On Wed, Oct 21, 2015 at 03:49:08PM -0400, Nathan Sidwell wrote:
> This patch is the device-specific half of the previous patch. It processes
> the partition head & tail markers and loop abstraction functions inserted
> during omp lowering.
>
> In the oacc_device_lower pass we scan the CFG reconstructing the set of
> nested loops demarked by IFN_UNIQUE (HEAD_MARK) & IFN_UNIQUE (TAIL_MARK)
> functions. The HEAD_MARK function provides the loop partition information
> provided by the user. Once constructed we can iterate over that structure
> checking partitioning consistency (for instance an inner loop must use a
> dimension 'inside' an outer loop). We also assign specific partitioning axes
> here. Partitioning updates the parameters of the IFN_LOOP and IFN_FORK/JOIN
> functions appropriately.
>
> Once partitioning has been determined, we iterate over the CFG scanning for
> the marker, fork/join and loop functions.

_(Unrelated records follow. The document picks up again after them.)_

Compound	Symmetry	Theory	Shear modulus [GPa]
ScAsO3	P21/m	ML-r2SCAN+rVV10	47.0
Sc3TiZn4	P4/mmm	ML-r²SCAN	50
TlRb2SbCl6	P2_1/c, no. 14	ML-r2SCAN+rVV10	6.6
MnBaAsF	P4/nmm, no. 129	ML-r²SCAN	32.5
Cu3ZnCaB6F28	C2/m, no. 12	ML-r²SCAN	13.0
YRh6Ga5	Cmmm	ML-GGA-PBEsol	70
AlAuH4S2BrCl5	P1, no. 1	ML-r2SCAN+rVV10	4.59
U3SiBr3	I4132	ML-r2SCAN+rVV10	19.7
Be4BAsO4	Pmn2_1, no. 31	ML-r²SCAN	147
LiCeCl6	P2_1/c, no. 14	ML-r2SCAN+U	6.2
MoNb2InO6	Amm2, no. 38	ML-r²SCAN	39.4
Re3Mo3LiTe8	R3, no. 146	ML-r2SCAN+rVV10	28.1
Cr2Zn2H	Cmce	ML-r²SCAN	68
Hf6ScIr	I4/mmm	ML-r²SCAN	57
C3HF6KO4S2	P-1, no. 2	ML-r2SCAN+rVV10	6.2
SnCuRu2	Pbcm, no. 57	ML-GGA-PBEsol	77
B5S3Sb3	Ama2, no. 40	ML-r²SCAN	44.7
HfNbCr	Imma	ML-r²SCAN	43.5
Mo2Sn2Se	R-3m	ML-r²SCAN	40.9
Hf3Zn5InCo2Rh	R-3m	ML-r²SCAN	57
RuBO2	C2	ML-r²SCAN	79
Pd8Co	I422, no. 97	ML-r²SCAN	59
BaCoIn4	Pmma	ML-r²SCAN	29.9
ZnTa3N	P-1, no. 2	ML-r²SCAN	100
MoNbAgO6	P-31c, no. 163	ML-r²SCAN	25.2
Al3CaLi3O7	R3m, no. 160	ML-r2SCAN+U	91
Pd9AgK2Si5	C2, no. 5	ML-GGA-PBEsol	30.0
ordered Al1.5Ga0.5Mo0.5W0.5Rh2	P-6m2, no. 187	ML-r²SCAN	98
MoZn3Al24Nb4	Pna2_1, no. 33	ML-r²SCAN	80
ZnCo4	Fdd2, no. 43	ML-r²SCAN	71
Co2SnGe3Pt	C2/m	ML-r²SCAN	63
Hf3Ga2Se4	P2_1/c, no. 14	ML-r²SCAN	41.9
# Approximate values from a learned model for materials that may not exist

Q: What does ML-r2SCAN+U give for iron niobium oxide (FeNb2O7) (space group P1)?
A: The hole effective mass mp* is 5.6 m0.

Task: estimate the ML-DFT (r2SCAN) result for Pd5B2 in contact with CdZnTe2 (110).
Answer: interface energy E_int 0.61 J m-2

Task: estimate the ML-r2SCAN+rVV10 result for the (101) surface of cobalt zirconium germanide (Co2ZrGe) (space group P4/mmm).
Answer: WF 4.11 eV

Q: What does ML-hybrid DFT (HSE06) give for the (110) surface of RhVO4 (rhodium vanadate) (space group C2/m) (from the bulk band edges)?
A: The IP is 7.03 eV.

Task: estimate the ML-DFT (LDA) result for K2CaCd2O4 (space group C2/m).
Answer: incompressibility 60 GPa

Q: What does ML-DFT (r2SCAN) give for SnSbO4F (space group Pnma)?
A: The CBM effective mass is 0.31 m0.

Task: estimate the ML-DFT (r2SCAN) result for Pb3Ba on amorphous HfO2 (remark: a learned potential made the glass; this method failed a lab check).
Answer: effective workfunction Φ_eff 3.41 eV

Task: estimate the ML-DD-RSH-CAM result for the Al_Sn defect in SnGeO4 (space group I4_1md) (remark: further charges may be stable).
Answer: (-/0) charge transition level above the VBM 1.74 eV

Q: What does ML-DFT (r2SCAN) give for TaPd3 in contact with AlP (001)?
A: The interface energy E_int is 0.70 J m-2.

Q: What does ML-r2SCAN+rVV10 give for a RhTe2 contact to ML WS2?
A: The ideal work of separation (unrelaxed) is 0.30 J m-2.

Task: estimate the ML-r2SCAN with HSE06 band edges result for the N_O defect in BaMoO6Se (space group P2_1/c) (remark: further charges may be stable).
Answer: (-/0) charge transition level above the VBM 1.99 eV

Q: What does ML-r2SCAN+rVV10 give for Cd2HgTe2Se (space group Cm)?
A: The E_f is -0.45 eV per atom.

Values estimated by a neural network for known or invented materials.

- In0.25Ga0.75As0.8125Sb0.1875/ZnSe0.375Te0.625 on InP(110): ML-HSE06 + spin-orbit coupling (remark: this method failed a lab check) valence band discontinuity ΔE$_{v}$ (positive if higher in In$_{0.25}$Ga$_{0.75}$As$_{0.8125}$Sb$_{0.1875}$) 0.51 eV
- GaSb$_{0.625}$P$_{0.375}$/Al$_{0.625}$In$_{0.375}$As interface, strained to InP (001): ML-HSE06 + spin-orbit coupling (remark: this method failed a lab check) valence band discontinuity ΔE$_{v}$ (positive if higher in GaP$_{0.375}$Sb$_{0.625}$) 0.70 eV
- GaP$_{0.6875}$As$_{0.3125}$/GaP$_{0.8125}$As$_{0.1875}$ interface, strained to GaAs (110): ML-HSE06 + spin-orbit coupling (remark: this method failed a lab check) valence band discontinuity ΔE$_{v}$ (positive if higher in GaAs$_{0.3125}$P$_{0.6875}$) 0.04 eV
- Ge/Si0.0625Ge0.9375 on Si(001): ML-HSE06 + spin-orbit coupling (remark: this method failed a lab check) valence band discontinuity ΔE$_{v}$ (positive if higher in Ge) 0.07 eV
Values estimated by a neural network for known or invented materials:

Formula  Space group  Method  Result
AgHf4Sb3  R-3m  ML-r2SCAN  bulk modulus B 106 GPa
CaMn4Cl12  Im-3m  ML-r2SCAN+U  plasmonic figure of merit −ε′/ε″ at 633 nm 0.02
AmPO4  I4_1/a  ML-r2SCAN  energy of formation including the spin-orbit interaction -3.01 eV/atom
NbGa5O10  Cmcm  ML-r2SCAN+rVV10  calculated density 5.61 g/cm^3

Estimates from a network trained on simulations for possibly hypothetical materials

ML-HSE06 hybrid DFT predicts that the Sb_La defect in Bi3La12SbO28 (space group C2/m, No. 12) (remark: further charges may be stable) has a transition level above valence band (+1/0) of 1.67 eV.
ML-r2SCAN+rVV10 gives C18H28N2O9 (space group C2, No. 5) an energy of formation of -0.40 eV per atom.
ML-HSE06 hybrid DFT predicts that RbBa2Sc2F11 (space group I4/mmm) has an estimated band gap of 8.84 eV.
ML-r2SCAN+U+rVV10 predicts that the (001) surface of Mn13Sn2I24 (space group P-1) has an ionization potential of 5.66 eV.
ML-r2SCAN+rVV10 gives the Sn (100)/monolayer MoSSe (Se side down) junction a unrelaxed work of separation of 0.41 J/m².
ML-r2SCAN+U gives NaCuCl6 (space group P63/mmc) a shear modulus of 5.9 GPa.
ML-HSE06 hybrid DFT predicts that InFeCu2N4 (space group I-42m, No. 121) has an estimated band gap of 0.00 eV.
ML-r2SCAN meta-GGA gives a-Sb0.41Se0.39In0.2 (remark: a learned potential made the glass) a static dielectric constant of 35.9.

# Machine-learning estimates for possibly hypothetical materials

Task: estimate the ML-DD-RSH-CAM result for interstitial lead in NiPbO₃ (R3̄) (remark: further charges may be stable).
Answer: ε(+1/0) − Ev 2.22 eV

Task: estimate the ML-r2SCAN+rVV10 with HSE06 band edges result for interstitial selenium in ordered Hg₀.₂₅Zn₀.₇₅Se (Pmn2₁) (remark: further charges may be stable).
Answer: ε(+1/0) − Ev 0.35 eV

Task: estimate the ML-DD-RSH-CAM result for interstitial H in CaTi2O5 (Pbam) (remark: further charges may be stable).
Answer: ε(+1/0) − Ev 4.41 eV

Q: What does ML-r2SCAN with HSE06 band edges give for barium-site lanthanum in BaTaF₇ (Pa3̄) (remark: further charges may be stable)?
A: The ε(+1/0) − Ev is 6.75 eV.

Q: What does ML-DD-RSH-CAM give for F on Se's site in GeSe2 (I-42d) (remark: further charges may be stable)?
A: The ε(+1/0) − Ev is 1.37 eV.

Task: estimate the ML-HSE06 result for Pt on Cu's site in CuAlO2 (R-3m) (remark: further charges may be stable).
Answer: ε(+1/0) − Ev 0.98 eV

Q: What does ML-HSE06 give for selenium-site chlorine in Gd₂TiSe₅ (Pnma) (remark: further charges may be stable)?
A: The ε(+1/0) − Ev is 1.19 eV.

Task: estimate the ML-HSE06 result for phosphorus-site tellurium in Ac₆AsP₅ (C2/m) (remark: further charges may be stable).
Answer: ε(+1/0) − Ev 0.42 eV

Task: estimate the ML-HSE06 result for silicon-site antimony in Be₇Si₆As₉P₅ (P3m1) (remark: further charges may be stable).
Answer: ε(+1/0) − Ev 1.03 eV

Q: What does ML-r2SCAN with HSE06 band edges give for lanthanum-site zirconium in LaVO₄ (I4₁/amd) (remark: further charges may be stable)?
A: The ε(+1/0) − Ev is 3.66 eV.

Q: What does ML-HSE06 give for zirconium-site niobium in ZrMo₂O₈ (C2/c) (remark: further charges may be stable)?
A: The ε(+1/0) − Ev is 3.42 eV.

Q: What does ML-HSE06 give for Al vacancy in Al2AsP (R3m) (remark: further charges may be stable)?
A: The ε(+1/0) − Ev is 0.81 eV.

Task: estimate the ML-HSE06 result for interstitial N in HfVN2 (I41/amd) (remark: further charges may be stable).
Answer: ε(+1/0) − Ev 0.48 eV

Q: What does ML-HSE06 give for interstitial silicon in Al₂SiSeS₄ (Imm2) (remark: further charges may be stable)?
A: The ε(+1/0) − Ev is 1.64 eV.

Q: What does ML-HSE06 give for oxygen-site nitrogen in FeO₂ (P1) (remark: further charges may be stable)?
A: The ε(+1/0) − Ev is 0.86 eV.

Task: estimate the ML-DD-RSH-CAM result for interstitial hydrogen in BiRuSe (P2₁/c) (remark: further charges may be stable).
Answer: ε(+1/0) − Ev 0.84 eV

Estimates, from a fitted model

# ML-estimated characteristic Debye temperature [K]; ML-estimated average volume per atom [Å³ per atom]
Mg0.1Zn0.9InCuSe3: 230 23.9
barium germanide (BaGe4): 250 24.0
Fe1.78Rh0.22 intermetallic: 410 12.38
Tb2Ni2In0.96Pt0.04 intermetallic: 250 20.3
calcium copper arsenide (CaCu2As2): 280 17.78
Mn1.63In0.03Fe0.02Sn intermetallic: 300 17.34
Zr1.6Ni2Sn1.4 intermetallic (P42/mnm, No. 136): 350 16.96
lithium copper arsenide (Li10CuAs4): 450 15.54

Within ML-LAK, HgZn2Si3As6 [I212121] is found to have a formation energy from the elements of -0.18 eV/atom.
Within ML-r2SCAN with HSE06 band edges, IrGe/GaN(10-10) (remark: this method failed a lab check) is found to have a Φ_Bn of 1.06 eV.
Within ML-r2SCAN+rVV10, amorphous Si38Al36B17P9 oxide (remark: a learned potential made the glass) is found to have a formation energy E_f of -2.90 eV/atom.
Within ML-hybrid DFT (HSE06), ThNCl [R-3c, #167] is found to have an electronic part of the relative permittivity (ε_el) of 4.91.
Within ML-DFT (r2SCAN), F-doped Ti at 850 K is found to have a free energy change per solute atom on segregation from the bulk to grain boundaries of -0.15 eV.
the silver iridium nitride AgIr7N16 [P3m1, #156] was studied in ML-DFT (r2SCAN), where its elastic shear modulus equals 160 GPa.
Within ML-r2SCAN+U, the magnesium strontium fluoride MgSrF4 [P2/c, #13] is found to have an elastic shear modulus of 35.1 GPa.
beta-Be(OH)2 (300 K) was studied in ML-DFT (r2SCAN), where its lattice thermal conductivity κ_pure of isotopically pure material equals 14.3 W m⁻¹ K⁻¹.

Values estimated by a neural network for possibly hypothetical materials

According to ML-r2SCAN+rVV10 with HSE06 band edges, a P-6m2 ZrTe(10-11)/I4/mmm Ba2HfS4(001) stack (remark: this method failed a lab check) has an electron barrier of -0.82 eV.

According to ML-r2SCAN meta-GGA, Ba10Sc2In3O15F5 (P21) has a mean electron mass of 0.55 m_e.

According to ML-r2SCAN+rVV10, TcI3Cl (Cc) has an estimated band gap of 1.00 eV.

According to ML-r2SCAN+rVV10 with HSE06 band edges, a P-4m2 Si3Ge(112) [diamond structure (110)]/P42/mnm MnO2(100) heterostructure has a valence offset (film less substrate) of 1.37 eV.

According to ML-r2SCAN on a learned potential's paths, migration of the Pd interstitial in Pd3Au7 (C2/m) (path: the easiest) has a migration barrier of 0.46 eV.

At the ML-r2SCAN meta-GGA level, YSc2S3 (P-3m1) shows a shear modulus of 55 GPa.

According to ML-HSE06 hybrid DFT, Na4Bi2O5(010) (Pnna) (from the bulk band edges) has an ionization energy of 5.15 eV.

At the ML-r2SCAN meta-GGA level, Hg6Ga2Te9(100) (P-4n2) shows an ionization energy of 5.20 eV.

According to ML-r2SCAN meta-GGA, LiNiGa4 (Cmcm) has a bulk modulus of 81 GPa.

At the ML-r2SCAN+rVV10 level, the F-43m BAs(110)/P21/c SrBiO3(010) interface (remark: this method failed a lab check) shows a work of separation of 2.36 J/m².

At the ML-r2SCAN+rVV10 level, Co(0001) on Bi2O3(010) (bismite structure) (remark: this method failed a lab check) shows a work of separation of 1.01 J/m².

According to ML-r2SCAN+rVV10, the Cmcm TiSi2(010)/F-43m GaSb(110) interface (remark: this method failed a lab check) has a work of separation of 1.58 J/m².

compound, functional, remark, static dielectric constant
amorphous 45GeO2·34SnO2·21WO3, ML-r2SCAN meta-GGA, a learned potential made the glass, 9
amorphous In0.94Zr0.06O0.471N0.706, ML-r2SCAN meta-GGA, a learned potential made the glass, 20
amorphous Si0.55B0.34Mg0.11O0.545N0.784, ML-r2SCAN meta-GGA, a learned potential made the glass, 6.5
amorphous H24In70C6 at 2.861 g/cm³, ML-r2SCAN meta-GGA, a learned potential made the glass, 22
amorphous Sb18Se59Ga23, ML-r2SCAN meta-GGA, a learned potential made the glass, 19
amorphous TiO1.581N0.279, ML-r2SCAN meta-GGA, a learned potential made the glass, 34
amorphous Al16As30Se54, ML-r2SCAN meta-GGA, a learned potential made the glass, 11
amorphous Hf53N32Nb15 oxide, ML-r2SCAN meta-GGA, a learned potential made the glass, 17
amorphous Si31Ga69, ML-r2SCAN meta-GGA, a learned potential made the glass, 19
amorphous Au58Al42 oxynitride with 22% N, ML-r2SCAN meta-GGA, a learned potential made the glass, 14
amorphous Te51La49 oxide, ML-r2SCAN meta-GGA, a learned potential made the glass, 18
amorphous Ge26As9In4S61, ML-r2SCAN meta-GGA, a learned potential made the glass, 8
amorphous 36.1Ta2O5·63.9ZrO2, ML-r2SCAN meta-GGA, a learned potential made the glass, 21
amorphous Zn86Ba14 oxynitride with 50% N, ML-r2SCAN meta-GGA, a learned potential made the glass, 15
amorphous 46.1MgO·21.2In2O3·24.2GeO2·8.5ZnO, ML-r2SCAN meta-GGA, a learned potential made the glass, 12
amorphous Si42Y37Mg21 oxide, ML-r2SCAN meta-GGA, a learned potential made the glass, 11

Estimates, from a fitted model

Columns: ML-estimated elastic constant C12 [GPa]; ML-estimated melting point [K]; ML-estimated shear modulus [gigapascals]; ML-estimated volume per atom [Å³]
Mg-Ga-Mo compound Mg$_{2}$GaMo$_{5}$ = 114 1673 76 16.08
Na-Al-Tl compound NaAlTl = 23.3 691 15 24.7
potassium zirconium iron chloride KZrFeCl$_{7}$ = 13.5 789 9 26.1
SmRb2I3S = 8.6 1056 9 41.0
Rh-Ga compound RhGa$_{2}$ = 86 1217 66 15.05
zinc copper fluoride ZnCu$_{3}$F$_{8}$ = 62 1075 31 11.59
iron nickel fluoride Fe$_{0.9}$Ni$_{0.1}$F$_{2}$ = 90 1322 35 12.00
K3GeI7 = 8.3 610 4.8 41.0
Ni-Pt compound Ni$_{0.58}$Pt$_{0.42}$ = 174 1675 80 12.82
Ta-Nb compound Ta$_{0.9733}$Nb$_{0.0267}$ = 161 3183 68 18.03
HOTm = 71 1989 68 11.80
Pr$_{2}$Si$_{3}$B$_{6}$Mo$_{15}$ = 130 2232 120 13.92
YFe$_{2}$B$_{2}$C = 121 1931 90 10.98
hafnium silver fluoride HfAgF$_{5}$ = 48.5 856 17 13.55
Ti0.9Ga0.1 = 74 1649 51 17.16
potassium cesium fluoride K$_{0.6}$Cs$_{0.4}$F = 14.6 1022 14 22.0
Rb$_{2}$SeBr$_{6}$ = 11.9 875 7.7 32.4
Rb$_{3}$HgGe$_{3}$Br$_{11}$ = 8.4 586 6.3 34.6
Mn0.98Mg0.01Ca0.003Cd0.007CO3 = 95 1310 48 10.34
cubic Mn-Ni compound Mn$_{2}$Ni [Fm$\bar{3}$m, No. 225] = 90 1433 64 12.82
lanthanum neodymium oxide La$_{1.8}$Nd$_{0.2}$O$_{3}$ = 98 2369 48 17.33
Mo3Sb6.2Te0.8 = 75 1469 63 22.3
Ti(TeO$_{4}$)$_{2}$ = 40.9 1289 77 11.97
Cd$_{2}$SiGeSeS$_{5}$ = 23.9 1161 19 23.4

The marker functions are deleted,
> the fork & join functions are conditionally deleted (using the target hook
> of patch 3), and the loop function is expanded into code calculating the
> loop parameters depending on how the loop has been partitioned. This uses
> the OACC_DIM_POS and OACC_DIM_SIZE builtins included in patch 7.
So, how do you expand the OACC loops on non-PTX devices (host, or say
XeonPhi)? Do you drop the IFNs and replace stuff with normal loops?
I don't see anything that would e.g. set the various flags that e.g. OpenMP
#pragma omp simd or Cilk+ #pragma simd sets, like loop->safelen,
loop->force_vectorize, maybe loop->simduid and promote some vars to simduid
arrays if that is relevant to OpenACC.
Jakub